Navigating the different tributaries that feed into the larger Mail Art flow can be confusing, as its egalitarian nature doesn’t throw up distinct social or political partitions. Yet there is a distinct undercurrent that feeds it all, an art genealogy of Dada to Surrealism to Situationism to Fluxus that intermingles with a DIY and punk sensibility. This exhibition goes a considerable way towards parsing different manifestations into discrete periods, including how the growth of communication technologies has augmented and altered delivery and response. With the arrival of the internet and its more general usage in the mid-nineties, options arose for artists to connect more quickly and efficiently to worldwide networks. The early days of the internet saw Mail Art avatars like Bloch taking to Bulletin Board Systems (BBS) to extend their reach, thus the collation of stacks of paper matter gave way to virtually stored communiques. What was gained in immediate, intimate accessibility with BBS (one could chat directly with John Cage or Bill Gates, for instance) gave way to the current social media industrial complex that now seems to choreograph one’s every waking moment in a vast conformist ballet.
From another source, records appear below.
Simulation summary

orthorhombic AgSn3 (Pmmm) by DFT-r2SCAN -> theoretical band gap 0.0 eV
TiRu4Si3 (I41/amd) by DFT-r2SCAN -> volume 13 Å³/atom
rhombohedral Ge5Te4I (R-3m) by r²SCAN+rVV10 -> volume 27 Å³/atom
rhombohedral CdZnSeS (R3m) by strained cells' levels (r²SCAN, without spin-orbit coupling) -> holes' deformation potential 2.6 eV
rhombohedral Y2In2Te3Se (R3m) by Meep, on r²SCAN with the gap of HSE06 -> wire-grid extinction ratio at 365 nm 40.8 dB, wire-grid transmittance at 365 nm 57 %
trigonal La2WO6 (P31c), (10-10)-oriented surface by DFT-r2SCAN -> surface energy 0.8 J/m2
CsAl(CN2)2 (I-42d) by DFT-HSE06 -> theoretical least direct gap 4.77 eV
orthorhombic SbBrF2 (Cmc21) by r²SCAN+D4 -> theoretical band gap 4.2 eV
tetragonal BeAsP (P41212) by DFT-HSE06 -> theoretical band gap 2.0 eV
orthorhombic PbPtO2 (Cmcm) by r²SCAN with the gap of HSE06, with independent particles -> film's extinction coefficient k at 248 nm 1.31, film's refractive index n at 248 nm 2.50
hexagonal LaNiAsO6 (P-6c2) by DFT-r2SCAN -> share of the positive part of the expansion at 300 K that modes with a negative Grüneisen parameter cancel, by r2SCAN 4 %, mean linear thermal expansion at 300 K in the full quasi-harmonic approximation by r2SCAN 4.3 10⁻⁶/K
tetragonal BaCaTl6 (P4/mmm), (001)-oriented surface by DFT-r2SCAN -> surface energy 0.4 J/m2
monoclinic Se2S (C2), temperature: 300 by derived from AMSET without the carriers' screening of phonons (r²SCAN's bands fitted to HSE06's, with spin-orbit coupling), and from the phonons' Boltzmann equation (r²SCAN+rVV10) -> peak figure of merit with electrons at 600 K for the lattice scaled from 300 K 0.61
orthorhombic Sc4Ga2O9 (Cmc21), wavelength: 213, thickness: 1200, diameter: 40, bias: 3, gap: HSE06, bands: semilocal by a photodiode's simulation (drift-diffusion, with HSE06's gap and AMSET on r²SCAN's bands) -> photodiode bandwidth 9.89 GHz, quantum efficiency at 213 nm 100 %, bandwidth-efficiency product 9.85 GHz, saturation current density 2896.0 A/cm²
orthorhombic PtSnO4 (Cmmm), temperature: 300 by DFT-HSE06 -> lattice thermal conductivity in its best direction at 300 K by the Boltzmann equation in HSE06 91.62 W/(m K), mean lattice thermal conductivity with one isotope of each element at 300 K by the Boltzmann equation in HSE06 57.87 W/(m K), share of the heat-carrying phonons' scattering that is by four-phonon collisions at 300 K by the Boltzmann equation in HSE06 9.3 %, free path beyond which half of the heat is carried at 300 K by the Boltzmann equation in HSE06 95.2 nm, lattice thermal conductivity along a at 300 K by the Boltzmann equation in HSE06 40.40 W/(m K), lattice thermal conductivity along b at 300 K by the Boltzmann equation in HSE06 34.94 W/(m K)
CuAu-ordered GaAlAs2 (P-4m2), temperature: 300 by Boltzmann equation in PET-MAD, on a structure that the potential relaxed and DFT didn't -> share of the lattice thermal conductivity that is tunnelling between modes at 300 K by the Boltzmann equation in a learned potential 0.07 %, share of the heat-carrying phonons' scattering that is by four-phonon collisions at 300 K by the Boltzmann equation in a learned potential 11.7 %, free path beyond which half of the heat is carried at 300 K by the Boltzmann equation in a learned potential 217.1 nm, lattice thermal conductivity along a at 300 K by the Boltzmann equation in a learned potential 41.26 W/(m K), lattice thermal conductivity along b at 300 K by the Boltzmann equation in a learned potential 41.26 W/(m K), lattice thermal conductivity along c at 300 K by the Boltzmann equation in a learned potential 36.99 W/(m K); vs measured: Al0.5Ga0.5As (alloy, F-43m): thermal conductivity 11 W/(m K) (alloy)
NaWO3 (Pm-3m) by DFT-r2SCAN -> shear modulus 114 GPa, Young's modulus 294 GPa
cubic Cr3Co2SiN (Fd-3m) by DFT-r2SCAN -> energy of formation -0.4 eV/atom
HgIn2O4 (Fd-3m) by r²SCAN+rVV10 -> density 8.30 g/cm³, energy above competing phases 25 meV/atom, cohesive energy 3.96 eV/atom
monoclinic MgAu2O4 (C2/c) by DFT-r2SCAN -> energy of formation -1.0 eV/atom
triclinic Cs2I4O11 (P1), temperature: 300 by Boltzmann equation in PET-MAD, on a structure that the potential relaxed and DFT didn't -> mean lattice thermal conductivity at 300 K by the Boltzmann equation in a learned potential 0.61 W/(m K), lattice thermal conductivity in its best direction at 300 K by the Boltzmann equation in a learned potential 0.80 W/(m K), lattice thermal conductivity in its worst direction at 300 K by the Boltzmann equation in a learned potential 0.45 W/(m K), ratio of the best direction's lattice thermal conductivity to the worst's at 300 K by the Boltzmann equation in a learned potential 1.79, mean lattice thermal conductivity with one isotope of each element at 300 K by the Boltzmann equation in a learned potential 0.62 W/(m K), mean width of the phonons, as a share of their frequency, at 300 K by the Boltzmann equation in a learned potential 7.85 %
tetragonal Tl3InTe4 (I-42m), temperature: 300 by Boltzmann equation in r²SCAN+rVV10 -> mean lattice thermal conductivity at 300 K by the Boltzmann equation in r2SCAN 0.39 W/(m K), lattice thermal conductivity in its worst direction at 300 K by the Boltzmann equation in r2SCAN 0.26 W/(m K), ratio of the best direction's lattice thermal conductivity to the worst's at 300 K by the Boltzmann equation in r2SCAN 2.42, mean width of the phonons, as a share of their frequency, at 300 K by the Boltzmann equation in r2SCAN 6.66 %, share of the lattice thermal conductivity that is tunnelling between modes at 300 K by the Boltzmann equation in r2SCAN 17.79 %
trigonal AsSe2 (P-3m1) by r²SCAN, for the best-conducting or the mean polarisation -> photon energy at which transitions between bands give an ε2 of 1 for the best-conducting or the mean polarisation 0.38 eV
monoclinic BiCuO2 (P21/c), temperature: 300 by Boltzmann equation in PET-MAD, on a structure that the potential relaxed and DFT didn't -> mean lattice thermal conductivity at 300 K by the Boltzmann equation in a learned potential 2.23 W/(m K), lattice thermal conductivity in its best direction at 300 K by the Boltzmann equation in a learned potential 3.24 W/(m K), lattice thermal conductivity in its worst direction at 300 K by the Boltzmann equation in a learned potential 1.19 W/(m K), ratio of the best direction's lattice thermal conductivity to the worst's at 300 K by the Boltzmann equation in a learned potential 2.73, mean lattice thermal conductivity with one isotope of each element at 300 K by the Boltzmann equation in a learned potential 2.23 W/(m K), mean width of the phonons, as a share of their frequency, at 300 K by the Boltzmann equation in a learned potential 2.86 %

In a conversation I had with Bloch while researching this review, he said that there wasn’t really a distinct falling off of Mail Artists with the rise of internet intersubjectivity but rather that during its whole history there have been people jumping on and off all along. His belief is that there is a renewed interest in the tactile qualities and out-of-bounds aesthetics of mail art missives that appeal to a younger generation of artists turned off by the often repressive influence of the social media they’ve grown up with. The temporal disconnect (and attendant conformity) that virtual communication can engender is well put by Thomas Pynchon in his 1965 novel The Crying of Lot 49: “Everybody who says the same words is the same person if the spectra are the same only, they happen differently in time, you dig? But the time is arbitrary. You pick your zero point anywhere you want, that way you can shuffle each person’s timeline sideways till they all coincide.” Pynchon’s narrative famously hinged on a conspiracy theory of dynastic control of the mail via the Thurn und Taxis nobility, a prescient paranoia considering the current rise of new media oligarchs and their digital gate-keeping and tribute taking.